The points seem to fall roughly along a straight, diagonal line which indicates that the residuals are normally distributed which is a core assumption of ANOVA. We do see that some deviation from the line at the ends which is likely due to the outliers that we noted in the initial Exploratory Data Analysis. Overall, the majority of residuals on this Q-Q plot follow the diagonal, the assumption of normality is sufficiently met, and we can trust our p-value.

5. Post-Hoc Tests with Tukey HSD

Since we know there is a difference in at least 2 out of the 4 cities, the next step is to confirm the TukeyHSD() output to state which cities are different.

tukey.results <- TukeyHSD(anova.model)
tukey.results
##   Tukey multiple comparisons of means
##     95% family-wise confidence level
## 
## Fit: aov(formula = median ~ city, data = txhousing.major.cities)
## 
## $city
##                           diff       lwr        upr     p adj
## Dallas-Austin       -32349.254 -42442.65 -22255.861 0.0000000
## Houston-Austin      -41007.463 -51100.86 -30914.070 0.0000000
## San Antonio-Austin  -49285.075 -59378.47 -39191.681 0.0000000
## Houston-Dallas       -8658.209 -18751.60   1435.184 0.1210571
## San Antonio-Dallas  -16935.821 -27029.21  -6842.428 0.0001199
## San Antonio-Houston  -8277.612 -18371.01   1815.781 0.1493015
par(mar = c(5, 6, 4, 2) + 3.0) 

plot(tukey.results, las = 1, col = "blue")

Tukeyplot

The vertical axes of this plot lists the city pairs (e.g., Austin-Dallas), and the horizontal axis shows the difference in median prices. If the blue line for a pair crosses the vertical dashed line at 0, there is no statistically significant difference between the pair of cities. If the position of the bar is to the left of 0, the first city in the pair is cheaper than the second.

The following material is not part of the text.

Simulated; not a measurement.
{"formula": "Ca2NiCu", "space_group": "R3m", "property": "relaxed structure and formation energy", "method": {"name": "r²SCAN+rVV10", "program": "dft", "known_error": "On layered crystals in our tests, it missed measured formation enthalpies by 0.08 eV per atom and volumes by 1.9% on average. Its competing phases and elements may have used any of our builds. Put on one zero, their energies agreed within 0.13 meV per atom in nine of ten, but about one magnetic run in fifty ended in another state."}, "notes": ["A learned potential took the relaxation's first steps, and DFT finished it. No distortion of lower symmetry was looked for, except any that an order of spins or orbitals brings, so the crystal may be unstable against one.", "The hull is built from a list of measured and predicted phases of these elements, in the same method. Most of those were relaxed by a learned potential and then loosely by DFT, which in a few left the potential's cell as it was.", "In our tests the cohesive energies of 22 transition metals missed by 0.4 eV per atom on average, and a compound carries its elements' errors in proportion.", "The states at the Fermi level are averaged over about 0.1 eV.", "A label such as Ca1 counts that element's sites, in the structure's order.", "The formation energy is relative to fcc Ca, ferromagnetic fcc Ni and fcc Cu."], "values": {"formation_energy_eV_per_atom": -0.058, "energy_above_hull_meV_per_atom": 29, "cohesive_energy_eV_per_atom": 3.43, "band_gap_eV": 0.0, "states_at_fermi_level_per_eV_per_atom": 0.68, "unenhanced_sommerfeld_coefficient_mJ_per_K2_per_mol_of_atoms": 1.59, "density_g_per_cm3": 3.33, "volume_Å3_per_atom": 25.25, "magnetic_order": "none", "dimensions_of_bonding": 2, "is_polar": true, "nearest_neighbours_Å": {"Ni–Cu": 2.33, "Ca–Cu": 2.97, "Ca–Ni": 2.97}, "neighbours": {"Ca1": "3 Ni at 2.97 Å and 3 Cu at 2.98 Å", "Ca2": "3 Cu at 2.97 Å and 3 Ni at 2.98 Å", "Ni": "3 Cu at 2.33 Å and 6 Ca (3 at 2.97 and 3 at 2.98 Å)", "Cu": "3 Ni at 2.33 Å and 6 Ca (3 at 2.97 and 3 at 2.98 Å)"}, "shortest_distances_of_other_pairs_Å": {"Ca–Ca": 3.69}, "lowest_mixture_of_other_formulas": [{"formula": "CaCu", "space_group": "P2_1/m", "share_of_atoms": 0.5, "formation_energy_eV_per_atom": -0.084, "structure_is_from": "the Materials Project"}, {"formula": "Ca3Ni2", "space_group": "C2/m", "share_of_atoms": 0.312, "formation_energy_eV_per_atom": -0.078, "structure_is_from": "our own calculations"}, {"formula": "CaNi2", "space_group": "Fd-3m", "share_of_atoms": 0.188, "formation_energy_eV_per_atom": -0.113, "structure_is_from": "the Materials Project"}], "energy_above_that_mixture_meV_per_atom": 29}, "structure": {"cell": {"a": 4.039, "c": 21.45}, "sites": [["Ca", "3a", 0, 0, 0], ["Ca", "3a", 0, 0, 0.1721], ["Ni", "3a", 0, 0, 0.419], ["Cu", "3a", 0, 0, 0.753]], "relaxed_in": "r²SCAN+rVV10", "before_relaxation": {"source": "a calculated one from the Alexandria database", "space_group": "R3m", "cell": {"a": 4.105, "c": 21.225}, "sites": [["Ca", "3a", 0, 0, 0], ["Ca", "3a", 0, 0, 0.174], ["Ni", "3a", 0, 0, 0.4198], ["Cu", "3a", 0, 0, 0.754]]}}, "notes_on_the_results": {"notes": ["The strongest bonds, judged by their lengths, form layers, and the shortest contact between those is Ca–Ca at 4.17 Å.", "Another structure of this formula, one from Alexandria in space group P2_1/m, lies 1 meV per atom below the crystal, which counts as a tie, and its volume is about 12% smaller.", "No lower state came from starting with parallel or opposed spins. The first, coarse run had moments, which died in the relaxation."]}, "run_times": {"relaxation_and_ground_state": ["The learned potential PET-OMat, first guess at the structure, which DFT may not use (4 atoms): 14 s on 4 vCPUs (AMD EPYC).", "r²SCAN+rVV10 single point, 6 runs: from 7 s (4 atoms, 392 k-points, light settings) to 28 s (8 atoms, 196 k-points, spin-polarised, light settings) on 4 vCPUs (AMD EPYC), summing to 85 s.", "r²SCAN+rVV10 single point, 2 runs (8 atoms, 196 k-points, spin-polarised, light settings): 15 s each on 16 vCPUs (AMD EPYC).", "r²SCAN+rVV10 relaxation, 2 runs (4 atoms, 5 steps): 14 s (400 k-points, spin-polarised) and 20 s (2,646 k-points) on 16 vCPUs (AMD EPYC).", "r²SCAN+rVV10 single point with band energies (4 atoms, 500 k-points, bands at 213 k-points): 19 s on 4 vCPUs (AMD EPYC).", "Together these used 25 vCPU-minutes."]}}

Otherwise if the bar is to the right of 0, the first city in the pair is more expensive than the second.

Let’s discuss each city pair:

  • Dallas - Austin: Dallas is significantly cheaper than Austin.

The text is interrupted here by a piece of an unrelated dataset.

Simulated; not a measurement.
{"formula": "CuCdAlTe3", "space_group": "Cm", "property": "point defect", "of": {"defect": "Mg on Cu's site"}, "method": {"name": "r²SCAN+rVV10 supercell at one k-point, searched from several starting structures in PBEsol, corrected for its size, and set against HSE06's band edges", "program": "VASP 6.6.1, with our DFT code for the band edges and the permittivity, and pydefect 0.10.1 for the correction", "known_error": "Twenty donors' levels were 0.15 eV from measured ones on average, but the seven deeper than 0.1 eV were 0.4 off and the worst 1.4; formation energies were 0.5 eV off for Schottky and Frenkel pairs, nearly all in halides, and a like calculation of neutral oxygen vacancies was 0.8 eV off."}, "notes": ["Charges from +1 to −1 were calculated, in a supercell of 48 atoms whose images lie 10.7 Å apart. There, at one mean-value k-point, away from Γ, VASP relaxed twelve defect structures with PBEsol, and then, with r²SCAN+rVV10, the best at each charge that the defect held. A relaxation stops, often at its first step in the second functional, once it is predicted to gain under 4 meV more in the first or 8 meV in the second, and that gain is counted. One that runs out of steps may have up to 50 meV left. The size correction (after Kumagai and Oba) uses a static permittivity of 10.5 to 10.7 by axis.", "Only the nearest neighbours are listed, so longer bonds may be left out.", "The remaining notes are on the crystal's structure and ground state.", "r²SCAN+rVV10 puts Cu's and Ag's filled d levels too high, so such a compound's gap is typically 0.6 to 1.1 eV too narrow, and can close."], "caution": "Some of these results are doubtful; see the notes after them.", "structure": {"cell": {"a": 14.451, "b": 4.342, "c": 6.21, "beta": 115.33}, "sites": [["Cu", "2a", 0, 0, 0], ["Cd", "2a", 0.3326, 0, 0.3168], ["Al", "2a", 0.6598, 0, 0.6341], ["Te", "2a", 0.1513, 0, 0.8802], ["Te", "2a", 0.5046, 0, 0.2199], ["Te", "2a", 0.8347, 0, 0.606]], "relaxed_in": "r²SCAN+rVV10", "starting_structure": "a calculated one, made by putting other elements into a structure from the Materials Project or the Crystallography Open Database and relaxing it with the learned potential PET-OMat"}, "values": {"host_band_gap_eV": 1.51, "stable_charges": [1, 0], "transition_levels": [{"charges": "+1/0", "above_valence_band_eV": 1.49, "below_conduction_band_eV": 0.02, "kind": "shallow donor"}], "formation_energy_with_fermi_level_at_valence_band_top_eV": {"+1": -0.04, "0": 1.46, "-1": 2.99}, "formation_energy_with_fermi_level_in_mid_gap_eV": 0.72, "growth_for_these_energies": {"favours_the_defect": "most", "chemical_potentials_from_elements_at_0_K_eV": {"Mg": -1.72, "Cu": 0.0}, "in_equilibrium_with": ["the phases into which the crystal would decompose, in its place", "elemental Cu", "solid CdTe from the Materials Project", "solid CuAlTe₂ from the Materials Project", "solid MgTe from the Materials Project", "solid CdAl₂Te₄ from the Materials Project"]}}, "ground_state": {"method": "r²SCAN+rVV10", "program": "our DFT code", "energy_above_hull_meV_per_atom": 16, "magnetic_order": "none"}, "repeats": [{"of": "the study of a defect", "report": ["With r²SCAN+rVV10, our DFT code recomputed the charge states that are stable or nearly so, on VASP's structures, with its own PAW files and elemental energies. The conditions of growth, the permittivity and HSE06's shift of the band edges weren't recomputed. Our DFT code's orbitals weren't examined, so VASP's runs decide which states count, and which of them move with a band edge. VASP's values are in brackets. Counting from the valence-band top, it has (+1/0) shallow, about 0.018 eV from the conduction-band bottom by a hydrogen-like model (shallow, about 0.018 eV from the conduction-band bottom by a hydrogen-like model). The defect's formation energy in mid-gap is 0.68 eV (0.72 eV). A shallow level comes from our DFT code's own mass, but the search for a deeper state wasn't repeated.", "VASP finds no acceptor level, and the states that our DFT code repeated give none. A shallow level is a hydrogen-like estimate from our DFT code's own mass, and the search for a deeper state wasn't repeated."], "run_times": {"this_calculation": ["Our DFT code, r²SCAN+rVV10 single point, 3 runs (48 atoms, 1 k-point): from 29 s (charged cell) to 34 s on 4 vCPUs (AMD EPYC), summing to 93 s.", "pydefect, finite-size charge corrections, 2 runs: 2 to 3 s each on 4 vCPUs (Intel Xeon).", "Our DFT code, r²SCAN+rVV10 single point with band energies, 2 runs (6 atoms, 135 k-points): 15 s (bands at 4 k-points) and 19 s (bands at 26 k-points) on 4 vCPUs (AMD EPYC).", "Together these used 8.8 vCPU-minutes."]}}], "notes_on_the_results": {"notes": ["Aligned by the mean electrostatic potential, HSE06's valence-band top lies 0.43 eV below r²SCAN+rVV10's, and its conduction-band bottom 0.10 eV above r²SCAN+rVV10's, whose gap is 0.98 eV with the supercell's settings. These values leave out spin–orbit coupling, which narrows the ground state's gap by 0.10 eV. Unless it is said below, a deep level stays put while those edges move, so its depth changes by that edge's shift.", "The level (+1/0) is shallow: no deeper state of its electron was found by a search that began in PBEsol, and a hydrogen-like model with a calculated band mass of 0.15 free-electron masses binds it by roughly 0.018 eV. No negative state was found to be stable in the gap (though −1 misses by only 0.02 eV).", "At a charge of +1, it has 4 Te at 2.72 to 2.77 Å, where Cu had 4 Te at 2.55 to 2.59 Å.", "At a charge of −1 it or the atoms near it can rearrange, but the best such structure that was found misses being stable by 0.02 eV where it comes nearest: it has 4 Te at 2.73 to 2.87 Å and 2 Al at 3.10 to 3.13 Å, where Cu had 4 Te at 2.55 to 2.59 Å, and lies 0.3 Å off the site, and 2 Al atoms have moved 1.1 Å towards the defect's site.", "These energies put the crystal 16 meV per atom above its competing phases of other formulas, which is within the functional's error, so it is taken as level with them, which narrows the chemical potentials' range or fixes them.", "At a charge of −1 at least one starting structure didn't settle, or rearranged the whole cell, and is left out.", "With the Fermi level less than 0.04 eV above the valence-band top its energy is below zero, so it would form until it had pushed the Fermi level back."]}, "run_times": {"this_property": ["Our DFT code, r²SCAN single point, 2 runs (6 atoms): 11 s (48 k-points) and 22 s (243 k-points) on 4 vCPUs (AMD EPYC).", "Our DFT code, r²SCAN single point with band energies, 3 runs (6 atoms): from 10 s (48 k-points, bands at 5 k-points) to 23 s (48 k-points, bands at 110 k-points) on 4 vCPUs (AMD EPYC), summing to 46 s.", "Our DFT code, HSE06 single point with band energies (6 atoms, 72 k-points, bands at 1 k-point): 59 s on 16 vCPUs (AMD EPYC).", "Our DFT code, r²SCAN DFPT Γ-point phonons, permittivity and Born charges with their ground state (6 atoms, 135 k-points, further k-points of its own for the field's response): 52 s on 16 vCPUs (AMD EPYC).", "pydefect, finite-size charge corrections, 18 runs: 2 to 4 s each on 4 vCPUs, summing to 45 s.", "Its runs, timed or not, include those on the perfect crystal, and any on an element, but not those behind its hull of competing phases."]}}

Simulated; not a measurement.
{"formula": "PbB2S4", "space_group": "Cccm", "property": "refractive index and optical absorption", "method": {"name": "r²SCAN with spin–orbit coupling, by independent particles, with the shift that would give HSE06's gap without the coupling, and without excitons, local fields or phonons", "program": "dft", "known_error": "In our tests it missed 15 measured gaps of compounds of Tl, Pb or Bi by 0.4 eV on average, mostly too low, and eight refractive indices were 4% too high."}, "notes": ["Each transition is smeared by 0.1 eV, which limits how well an onset is placed.", "The remaining notes are on the crystal's structure and ground state.", "The gap in r²SCAN is typically 20 to 30% too narrow, by our tests.", "With spin–orbit coupling a gap in r²SCAN is usually too narrow, so it needn't be nearer the real one than the gap without."], "structure": {"cell": {"a": 5.177, "b": 10.234, "c": 10.254}, "sites": [["Pb", "4a", 0, 0, 0.25], ["B", "8l", 0.0003, 0.2538, 0], ["S", "8k", 0.25, 0.25, 0.1401], ["S", "8l", 0.2447, 0.89, 0]], "relaxed_in": "r²SCAN", "starting_structure": "a calculated one from the Alexandria database"}, "values": {"refractive_index_at_long_wavelengths": 2.65, "electronic_permittivity": 7.02, "refractive_index_at_589_nm": 2.9, "refractive_index_at_589_nm_by_polarisation": {"along a": 2.78, "along b": 2.96, "along c": 2.95}, "birefringence_at_long_wavelengths": 0.099, "birefringence_at_589_nm": 0.182, "abbe_number": null, "onset_of_direct_absorption_at_1_per_μm_eV": 2.79, "onset_above_band_gap_eV": 0.38, "onset_of_direct_absorption_at_10_per_μm_eV": 3.03, "direct_absorption_at_589_nm_per_μm": 0, "efficiency_of_an_ideal_solar_cell_0.5_μm_thick_by_direct_absorption_percent": 7.1}, "ground_state": {"method": "r²SCAN", "program": "dft", "energy_above_hull_meV_per_atom": 17, "magnetic_order": "none"}, "notes_on_the_results": {"notes": ["Every transition is moved up by 0.49 eV, which without the coupling would make the least direct gap 2.94 eV, as in HSE06. The coupling narrows r²SCAN's least direct gap by 0.41 eV, to 2.04 eV, which the shift makes 2.53 eV. It narrows r²SCAN's band gap by 0.40 eV, and the same change turns the 2.81 eV in HSE06 into 2.41 eV.", "Some polarisation reaches 1 per μm at 2.74 eV, and at 2.88 eV all of them do, a spread of 0.14 eV. By axis, it is first reached at 2.88 eV along a, 2.85 eV along b and 2.74 eV along c.", "Up to 10 eV, the mean ε₂, smoothed by 0.1 eV, has peaks of 8.3 at 3.5 eV, 6.9 at 4.7 eV and 7.6 at 6.1 eV.", "The mean index rises by 0.2736 from 656 to 486 nm, for an Abbe number of 6.9, which doesn't count, since the crystal absorbs at or near those wavelengths.", "Sunlight (AM1.5G) offers 7.4 mA/cm² above the band gap of 2.41 eV, of which a film 500 nm thick on a mirror, with no reflection at its front, absorbs 3.7 by direct transitions. With only the radiative loss of a perfect absorber with that gap, a film's efficiency would be 7.1%.", "Without the coupling, by the same functional and shift, absorption would reach 1 per μm at 3.34 eV, which is 0.53 eV above its band gap of 2.81 eV; the index at 589 nm would be 2.76; the Abbe number would be 11.5; a film's efficiency would be 2.0%.", "The remaining notes are on the crystal's structure and ground state.", "The crystal lies 17 meV per atom above another structure of this formula, one built by analogy with a form of SrB₂S₄, in space group P2_1/c."]}, "run_times": {"this_property": ["r²SCAN single point, 2 runs (14 atoms): 8 s (48 k-points) and 15 s (144 k-points) on 4 vCPUs (Intel Xeon).", "HSE06 single point with band energies (14 atoms, 75 k-points, bands at 7 k-points): 17 s on 16 vCPUs (AMD EPYC).", "r²SCAN+SOC single point with band energies (14 atoms, 48 k-points, with a search for the band edges over many further k-points): 9 s on 16 vCPUs (Intel Xeon).", "r²SCAN+SOC single point with independent-particle optics (14 atoms, 75 k-points, 4,800-point k-mesh for the optics, 194 bands): 17 min on 16 vCPUs (Intel Xeon).", "r²SCAN single point with independent-particle optics (14 atoms, 75 k-points, 4,800-point k-mesh for the optics, 97 bands): 6.2 min on 16 vCPUs (Intel Xeon).", "r²SCAN single point with independent-particle optics (14 atoms, 81 k-points, 97 bands, k·p interpolation between the k-points): 71 s on 4 vCPUs (Intel Xeon).", "Together these used 6.5 vCPU-hours."]}}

  • Houston - Austin: Houston is significantly cheaper than Austin.

  • San Antonio - Austin: San Antonio is significantly cheaper than Austin.

  • Houston - Dallas: There is no statistical significant difference between the two cities.

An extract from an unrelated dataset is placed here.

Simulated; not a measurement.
{"formula": "CuC2N3", "space_group": "Cmcm", "property": "point defect", "of": {"defect": "Cu vacancy"}, "method": {"name": "HSE06 supercell at one k-point, with the atoms held where r²SCAN+rVV10 left them after a search in PBEsol, and corrected for its size", "program": "VASP 6.6.1, with our DFT code for the band gap and the permittivities, and pydefect 0.10.1 for the correction", "known_error": "This sort of defect wasn't checked systematically, but donors' levels deeper than 0.1 eV were 0.3 eV from measured ones on average, and anion vacancies' 0.5 eV; it binds localised holes less deeply than our study in r²SCAN, by up to 2 eV in the widest gaps."}, "notes": ["Charges from +3 to −1 were calculated, in a supercell of 108 atoms whose images lie 10.1 Å apart. There, at one mean-value k-point, away from Γ, VASP relaxed 15 defect structures with PBEsol, and then, with r²SCAN+rVV10, the best at each charge that the defect held. A relaxation stops, often at its first step in the second functional, once it is predicted to gain under 4 meV more in the first or 8 meV in the second, and that gain is counted. One that runs out of steps may have up to 50 meV left. The size correction (after Kumagai and Oba) uses a static permittivity of 4.1 to 8.4 by axis.", "The remaining notes are on the crystal's structure and ground state.", "The gap in r²SCAN+rVV10 is typically 20 to 30% too narrow, by our tests."], "caution": "Some of these results are doubtful; see the notes after them.", "values": {"host_band_gap_eV": 3.4, "stable_charges": [0, -1], "further_charges_may_be_stable": true, "transition_levels": [{"charges": "0/-1", "above_valence_band_eV": 1.16, "below_conduction_band_eV": 2.24}]}, "structure": {"cell": {"a": 3.37, "b": 5.791, "c": 15.611}, "sites": [["Cu", "4a", 0, 0, 0], ["C", "8f", 0, 0.1842, 0.1767], ["N", "4c", 0, 0.2846, 0.25], ["N", "8f", 0, 0.1197, 0.1059]], "relaxed_in": "r²SCAN+rVV10", "starting_structure": "a calculated one from the Materials Cloud three-dimensional crystals database, as copied in the data set Massive Atomic Diversity"}, "ground_state": {"method": "r²SCAN+rVV10", "program": "our DFT code", "energy_above_hull_meV_per_atom": 346, "magnetic_order": "none"}, "notes_on_the_results": {"notes": ["VASP then ran HSE06 on four of the defect's structures and on the perfect cell, with the atoms held. Those are the states that were stable in r²SCAN or might become so, and the hybrid hasn't tested any other charge. The valence-band top is the perfect cell's highest level, moved by r²SCAN's step from its k-point to the true top, and the gap of 3.4 eV is HSE06's by our DFT code.", "The study in r²SCAN has these doubts. At a charge of +1 the second hole comes out 1.05 eV less deep than the first, but from plain r²SCAN, which tends to spread such carriers. So that charge may well lie lower, and its energy and levels aren't settled. The hybrid ran only on its structures, so a level beside a charge of +1 isn't settled here either.", "As the Fermi level rises through the gap, the defect's charge goes from 0 to −1. (0/−1) lies 1.16 eV above the valence-band top and 2.24 eV below the conduction-band bottom. No positive state was found to be stable in the gap (though the crossing (+1/0) lies only 0.04 eV inside the valence band).", "Counting from the valence-band top, the study from r²SCAN+rVV10's energies, in the same gap, has (+1/0) unsettled at 0.34 eV; (0/−1) at 1.39 eV. That study's energy at a charge of 0 isn't plain r²SCAN's, whose self-interaction tends to spread a carrier. The trapped hole's energy is taken from its orbital, as calculated in the same structure without that carrier. Not all of that study's levels are settled.", "At a charge of −1, its 2 nearest N (at first 1.79 Å away) move about 0.05 Å outwards. At a charge of 0, with one unpaired electron and 55% of the atoms' spin on one Cu, its 2 nearest N (at first 1.79 Å away) move about 0.15 Å outwards.", "At a charge of +1, HSE06 leaves a force of 0.8 eV/Å, net of any in the perfect cell, on an atom of a localised state that misses being stable by 0.04 eV, so that state might gain up to some tenths of an eV by relaxing. With self-interaction taken out, the study in r²SCAN traps a hole 1.39 eV from the valence-band top, at a charge of 0. Methods can differ by half an eV or more on such a carrier, even on one structure.", "HSE06 often makes so wide a gap too narrow, by a few tenths of an eV or, in the widest, by over 2 eV, so levels may lie further from one edge or both than is given, and one just inside the true gap may be missed."]}, "run_times": {"this_property": ["Our DFT code, r²SCAN single point, 2 runs (12 atoms): 7 s (288 k-points) and 9 s (60 k-points) on 4 vCPUs.", "Our DFT code, r²SCAN single point with band energies, 3 runs (12 atoms): from 5 s (60 k-points, bands at 12 k-points) to 13 s (60 k-points, bands at 106 k-points) on 4 vCPUs (Intel Xeon 6975P-C), summing to 28 s.", "Our DFT code, HSE06 single point with band energies (12 atoms, 60 k-points, bands at 2 k-points): 10 min on 16 vCPUs (AMD EPYC).", "Our DFT code, r²SCAN DFPT Γ-point phonons, permittivity and Born charges with their ground state (12 atoms, 128 k-points, further k-points of its own for the field's response): 2.3 min on 4 vCPUs (Intel Xeon Platinum 8488C).", "pydefect, finite-size charge corrections, 23 runs: 2 to 6 s each on 4 vCPUs, summing to 69 s.", "Its runs, timed or not, include those on the perfect crystal, and the semilocal search for the defect's structures."]}}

  • San Antonio - Dallas: San Antonio is significantly cheaper than Dallas.

  • San Antonio - Houston: There is no statistical significant difference between the two cities.

6. Conclusion

Looking at the Tukey HSD plot, since the entire confidence interval for those specific pairs is located to the left of the 0 line, we can say with high confidence that for the txhousing market dataset from 2010 - 2015, Austin is the most expensive city among this group, and San Antonio is generally the least expensive, with Dallas and Houston falling somewhere in between.

We can view this conclusion with a set of boxplots.

ggplot(txhousing.major.cities, aes(x = city, y = median, fill = city)) +
  geom_boxplot(alpha = 0.7) +
  labs(
    title = "Median Housing Prices by City (2010 - 2015)",
    x = "City",
    y = "Median House Price ($)"
  ) +
  theme_bw() +
  scale_fill_brewer(palette = "Dark2")

boxplotSet